A recent article in the Los Angeles Times describes Bain Capital as follows:

  • Romney and his team also maximized returns by firing workers, seeking government subsidies, and flipping companies quickly for large profits. Sometimes Bain investors gained even when companies slid into bankruptcy.
  • Romney himself became wealthy at Bain. He is now worth between $190 million and $250 million, much of it derived from his time running the investment firm, his campaign staffers have said.
  • Bain managers said their mission was clear. “I never thought of what I do for a living as job creation,” said Marc B. Walpow, a former managing partner at Bain who worked closely with Romney for nine years before forming his own firm. “The primary goal of private equity is to create wealth for your investors.”

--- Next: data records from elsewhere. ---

Relaxed structures: TaWMoS6

Biaxial strain was applied to TaWMoS6 in the (0001) plane. Positive strain is tensile. Indices refer to the conventional cell of the ordered crystal (P3m1). The atoms and the rest of the lattice relaxed, so that the only stress is the imposed one.

TaWMoS6 (P3m1), -1.5% biaxial strain in the (0001) plane, relaxed in r2SCAN+D3(BJ) (our DFT code):
{"group": "P3m1", "cell": {"a": 3.174, "c": 18.421}, "sites": [["Mo", "1a", 0, 0, 0.3327], ["S", "1a", 0, 0, 0.0839], ["S", "1a", 0, 0, 0.9149], ["S", "1b", "1/3", "2/3", 0.5791], ["S", "1b", "1/3", "2/3", 0.7527], ["S", "1c", "2/3", "1/3", 0.2485], ["S", "1c", "2/3", "1/3", 0.4168], ["Ta", "1c", "2/3", "1/3", 0.6659], ["W", "1b", "1/3", "2/3", 0.9994]]}

TaWMoS6 (P3m1), -1.5% biaxial strain in the (0001) plane, relaxed in rVV10 (Quantum ESPRESSO):
{"group": "P3m1", "cell": {"a": 3.219, "c": 18.515}, "sites": [["Mo", "1a", 0, 0, 0.3324], ["S", "1a", 0, 0, 0.0851], ["S", "1a", 0, 0, 0.9143], ["S", "1b", "1/3", "2/3", 0.5783], ["S", "1b", "1/3", "2/3", 0.7535], ["S", "1c", "2/3", "1/3", 0.2473], ["S", "1c", "2/3", "1/3", 0.4174], ["Ta", "1c", "2/3", "1/3", 0.6659], ["W", "1b", "1/3", "2/3", 0.9997]]}

TaWMoS6 (P3m1), -0.75% biaxial strain in the (0001) plane, relaxed in r2SCAN+D3(BJ) (our DFT code):
{"group": "P3m1", "cell": {"a": 3.198, "c": 18.362}, "sites": [["Mo", "1a", 0, 0, 0.3325], ["S", "1a", 0, 0, 0.084], ["S", "1a", 0, 0, 0.9153], ["S", "1b", "1/3", "2/3", 0.5792], ["S", "1b", "1/3", "2/3", 0.7525], ["S", "1c", "2/3", "1/3", 0.2485], ["S", "1c", "2/3", "1/3", 0.4165], ["Ta", "1c", "2/3", "1/3", 0.6659], ["W", "1b", "1/3", "2/3", 0.9997]]}

TaWMoS6 (P3m1), -0.75% biaxial strain in the (0001) plane, relaxed in rVV10 (Quantum ESPRESSO):
{"group": "P3m1", "cell": {"a": 3.243, "c": 18.443}, "sites": [["Mo", "1a", 0, 0, 0.3323], ["S", "1a", 0, 0, 0.0851], ["S", "1a", 0, 0, 0.9146], ["S", "1b", "1/3", "2/3", 0.5783], ["S", "1b", "1/3", "2/3", 0.7533], ["S", "1c", "2/3", "1/3", 0.2473], ["S", "1c", "2/3", "1/3", 0.4172], ["Ta", "1c", "2/3", "1/3", 0.6658], ["W", "1b", "1/3", "2/3", 0.9999]]}

TaWMoS6 (P3m1), +0.75% biaxial strain in the (0001) plane, relaxed in r2SCAN+D3(BJ) (our DFT code):
{"group": "P3m1", "cell": {"a": 3.246, "c": 18.245}, "sites": [["Mo", "1a", 0, 0, 0.3322], ["S", "1a", 0, 0, 0.084], ["S", "1a", 0, 0, 0.916], ["S", "1b", "1/3", "2/3", 0.5794], ["S", "1b", "1/3", "2/3", 0.7521], ["S", "1c", "2/3", "1/3", 0.2485], ["S", "1c", "2/3", "1/3", 0.416], ["Ta", "1c", "2/3", "1/3", 0.6658], ["W", "1b", "1/3", "2/3", 0.0001]]}

TaWMoS6 (P3m1), +0.75% biaxial strain in the (0001) plane, relaxed in rVV10 (Quantum ESPRESSO):
{"group": "P3m1", "cell": {"a": 3.292, "c": 18.299}, "sites": [["Mo", "1a", 0, 0, 0.3321], ["S", "1a", 0, 0, 0.0851], ["S", "1a", 0, 0, 0.915], ["S", "1b", "1/3", "2/3", 0.5785], ["S", "1b", "1/3", "2/3", 0.753], ["S", "1c", "2/3", "1/3", 0.2473], ["S", "1c", "2/3", "1/3", 0.4169], ["Ta", "1c", "2/3", "1/3", 0.6658], ["W", "1b", "1/3", "2/3", 0.0002]]}

TaWMoS6 (P3m1), +1.5% biaxial strain in the (0001) plane, relaxed in r2SCAN+D3(BJ) (our DFT code):
{"group": "P3m1", "cell": {"a": 3.271, "c": 18.188}, "sites": [["Mo", "1a", 0, 0, 0.3321], ["S", "1a", 0, 0, 0.0839], ["S", "1a", 0, 0, 0.9163], ["S", "1b", "1/3", "2/3", 0.5795], ["S", "1b", "1/3", "2/3", 0.7519], ["S", "1c", "2/3", "1/3", 0.2485], ["S", "1c", "2/3", "1/3", 0.4157], ["Ta", "1c", "2/3", "1/3", 0.6657], ["W", "1b", "1/3", "2/3", 0.0002]]}

TaWMoS6 (P3m1), +1.5% biaxial strain in the (0001) plane, relaxed in rVV10 (Quantum ESPRESSO):
{"group": "P3m1", "cell": {"a": 3.317, "c": 18.229}, "sites": [["Mo", "1a", 0, 0, 0.332], ["S", "1a", 0, 0, 0.0852], ["S", "1a", 0, 0, 0.9153], ["S", "1b", "1/3", "2/3", 0.5785], ["S", "1b", "1/3", "2/3", 0.7528], ["S", "1c", "2/3", "1/3", 0.2473], ["S", "1c", "2/3", "1/3", 0.4167], ["Ta", "1c", "2/3", "1/3", 0.6657], ["W", "1b", "1/3", "2/3", 0.0003]]}

TaWMoS6 (P3m1), +1.5% biaxial strain in the (0001) plane, other dimensions held, relaxed in r2SCAN+D3(BJ) (our DFT code):
{"group": "P3m1", "cell": {"a": 3.271, "c": 18.309}, "sites": [["Mo", "1a", 0, 0, 0.3322], ["S", "1a", 0, 0, 0.0834], ["S", "1a", 0, 0, 0.9167], ["S", "1b", "1/3", "2/3", 0.5801], ["S", "1b", "1/3", "2/3", 0.7514], ["S", "1c", "2/3", "1/3", 0.2491], ["S", "1c", "2/3", "1/3", 0.4153], ["Ta", "1c", "2/3", "1/3", 0.6657], ["W", "1b", "1/3", "2/3", 0.0001]]}

TaWMoS6 (P3m1), +1.5% biaxial strain in the (0001) plane, other dimensions held, relaxed in rVV10 (Quantum ESPRESSO):
{"group": "P3m1", "cell": {"a": 3.317, "c": 18.365}, "sites": [["Mo", "1a", 0, 0, 0.3321], ["S", "1a", 0, 0, 0.0845], ["S", "1a", 0, 0, 0.9157], ["S", "1b", "1/3", "2/3", 0.5791], ["S", "1b", "1/3", "2/3", 0.7523], ["S", "1c", "2/3", "1/3", 0.248], ["S", "1c", "2/3", "1/3", 0.4163], ["Ta", "1c", "2/3", "1/3", 0.6657], ["W", "1b", "1/3", "2/3", 0.0002]]}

Private equity firms are predatory capitalists, willing to force the companies they buy or control to take long-term risks for short-term profits. In the process, part of the short-term profit involves down-sizing the companies they own, eliminating jobs, reducing wages and creating conditions that jeopardize the long-term future of the company. The financial interests who run companies into the ground have absolutely no interest in long-term outcomes, whether it’s related to profits way down the road or our planetary future. They are hooked on short-term profits like junkies in search of a new high. We live in a country turned upside down. Too many economists, those with whom we placed a certain level of confidence that they would be our watchdogs and make certain that the country had a healthy economy, vitalized by a concern for important issues like social stability, equitable income distribution, education opportunities and retirement pensions and programs, have abandoned the ship: our faith in them turned out to be completely misplaced. Most economists are completely supportive of the role that private equity firms play in improving the “efficiency” of companies. This word “efficiency” as derived from their vernacular equates to “downsizing” and increased corporate profitability. Few economists of today have a sufficiently broad enough view of their subject to clearly see the destructive social damage that financial investment organizations like private equity firms have created, not only in terms of our economic future,  but also for the future of our species on this planet. We are badly in need of a new discipline, one that fuses our economic future with the environmental crisis that we are in today. We are deeply in need of new kinds of experts for our badly needed new economy–a new compass that takes into account the needs of a shrinking planet. Where will these new experts come from? Not from economics departments–they had their chance and blew it. We need to build a new economy and put in the kinds of safeguards needed to prevent predatory capitalism from destroying these businesses, while at the same time investing appropriately in the infrastructure improvements needed to place the globe on a better trajectory for the future.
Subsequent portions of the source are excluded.